Exercise description
Write out, word for word, every line in the data below from the one containing "bcc ruthenium metal" to the one containing "iridium dioxide (space", both of them included.

****

TaFeGe (space group No. 189), no spin by r2SCAN+rVV10 => cell volume per atom 14 A^3/atom
Si$_{6}$CGe$_{5}$ (space group No. 156), at 2 GPa by DFT (PBE) => relative volume change -2.312 %
cubic BaTiO3 (space group Pm-3m), +1.5% biaxial strain in the (001) plane, other dimensions held by r2SCAN meta-GGA (remark: doubtful) => harmonic mean of the directional hole effective masses 1.148 m₀
Ba$_{2}$ZrSnO$_{6}$ (space group No. 225) by rigid-ion Morse (force field) => cell volume per atom 14 A^3/atom
MgSnO$_{2}$ (space group No. 99) by HSE06@PBE => calculated energy gap 2.4 eV
bcc ruthenium metal by revPBE => density of states within about 0.2 eV of the Fermi energy 2.064 states/eV per atom, average Fermi velocity 3.556 10⁵ m/s
SrHfO3 (space group Pm-3m), at 20 GPa by GW (G₀W₀@PBE) => calculated minimum direct band gap 5.948 eV [measured: SrHfO3 (Pnma): band gap 6.1 eV (film, spectroscopic ellipsometry)]
TiWS3Se (space group P3m1) by DFT (PBE) => density of states within about 0.2 eV of the Fermi energy 0.235 states/eV per atom
Sn$_{2}$GeSi$_{5}$ (space group No. 111) by SevenNet-0 (machine-learned potential) => bulk elastic modulus 65 GPa
PtNi$_{3}$ (space group No. 65) by LAK => total magnetic moment per atom 0.7 μ_B/atom [measured: Ni0.75Pt0.25 (alloy): saturation moment per atom 0.44 μB]
LiMnF$_{3}$ (space group No. 182) by PBE+U => calculated band gap on the k-point mesh, which may exceed the true gap (0 if below 0.1 eV) 4.48 eV
Na3As-type sodium antimonide, at 1.5 GPa by TASK => calculated energy gap 2.4 eV [measured: Na3Sb (hexagonal, Na3As type, P63/mmc): band gap 1.1 eV (n-type)]
NaLiTaVO$_{6}$ (space group No. 146), +2.4% biaxial strain in the (11-20) plane, other dimensions held by DFT (PBE) => harmonic mean of the directional hole effective masses 2.409 m₀
CdInAlO$_{4}$ (space group No. 160), +1.5% biaxial strain in the (0001) plane, other dimensions held by DFT (PBEsol) (remark: doubtful) => ε$_{s}$ 11
alpha-zinc thioaluminate by GLLB-SC => harmonic mean of the directional hole effective masses 0.660 m₀
SiGeP$_{2}$O (space group No. 4) by rSCAN => calculated energy gap 1.5 eV
In$_{3}$BP$_{4}$ (space group No. 215) by GFN1-xTB (tight binding) => cell volume per atom 22 A^3/atom
SiGe (space group No. 156) by BLYP => calculated minimum direct band gap 0.321 eV
Mn2NCl (space group P3m1), no spin by DFT (PBEsol) => a 3.130 angstrom, lattice parameter c 5.444 angstrom, mass density 5.727 g/cc, mean NN distance 1.909 angstrom
chalcopyrite AIS by HSE06@PBE => calculated minimum direct band gap 1.363 eV [measured: band gap 1.87 eV (chalcopyrite, direct)]
iridium dioxide (space group No. 136), -3% uniaxial strain along [110] by optB88-vdW => cell volume per atom 11 A^3/atom [measured: unstrained IrO2 (P42/mnm): volume 10.68 Å³/atom (diffraction)]
Sr$_{3}$MgFe$_{2}$O$_{6}$ (space group No. 123) by r2SCAN+rVV10 => total magnetic moment per atom 0.6 μ_B/atom
Cr$_{6}$RuCoN$_{2}$ (space group No. 123) by DFT (PBE) => total magnetic moment per atom 0.1 μ_B/atom
baddeleyite-type NbNO (space group No. 14), +3% uniaxial strain along [001] by HSE06@PBE => calculated energy gap 3.0 eV [measured: NbNO (P21/c): optical gap 2.1 eV (at an unstated temperature, on a film)]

****

Problem solution
bcc ruthenium metal by revPBE => density of states within about 0.2 eV of the Fermi energy 2.064 states/eV per atom, average Fermi velocity 3.556 10⁵ m/s
SrHfO3 (space group Pm-3m), at 20 GPa by GW (G₀W₀@PBE) => calculated minimum direct band gap 5.948 eV [measured: SrHfO3 (Pnma): band gap 6.1 eV (film, spectroscopic ellipsometry)]
TiWS3Se (space group P3m1) by DFT (PBE) => density of states within about 0.2 eV of the Fermi energy 0.235 states/eV per atom
Sn$_{2}$GeSi$_{5}$ (space group No. 111) by SevenNet-0 (machine-learned potential) => bulk elastic modulus 65 GPa
PtNi$_{3}$ (space group No. 65) by LAK => total magnetic moment per atom 0.7 μ_B/atom [measured: Ni0.75Pt0.25 (alloy): saturation moment per atom 0.44 μB]
LiMnF$_{3}$ (space group No. 182) by PBE+U => calculated band gap on the k-point mesh, which may exceed the true gap (0 if below 0.1 eV) 4.48 eV
Na3As-type sodium antimonide, at 1.5 GPa by TASK => calculated energy gap 2.4 eV [measured: Na3Sb (hexagonal, Na3As type, P63/mmc): band gap 1.1 eV (n-type)]
NaLiTaVO$_{6}$ (space group No. 146), +2.4% biaxial strain in the (11-20) plane, other dimensions held by DFT (PBE) => harmonic mean of the directional hole effective masses 2.409 m₀
CdInAlO$_{4}$ (space group No. 160), +1.5% biaxial strain in the (0001) plane, other dimensions held by DFT (PBEsol) (remark: doubtful) => ε$_{s}$ 11
alpha-zinc thioaluminate by GLLB-SC => harmonic mean of the directional hole effective masses 0.660 m₀
SiGeP$_{2}$O (space group No. 4) by rSCAN => calculated energy gap 1.5 eV
In$_{3}$BP$_{4}$ (space group No. 215) by GFN1-xTB (tight binding) => cell volume per atom 22 A^3/atom
SiGe (space group No. 156) by BLYP => calculated minimum direct band gap 0.321 eV
Mn2NCl (space group P3m1), no spin by DFT (PBEsol) => a 3.130 angstrom, lattice parameter c 5.444 angstrom, mass density 5.727 g/cc, mean NN distance 1.909 angstrom
chalcopyrite AIS by HSE06@PBE => calculated minimum direct band gap 1.363 eV [measured: band gap 1.87 eV (chalcopyrite, direct)]
iridium dioxide (space group No. 136), -3% uniaxial strain along [110] by optB88-vdW => cell volume per atom 11 A^3/atom [measured: unstrained IrO2 (P42/mnm): volume 10.68 Å³/atom (diffraction)]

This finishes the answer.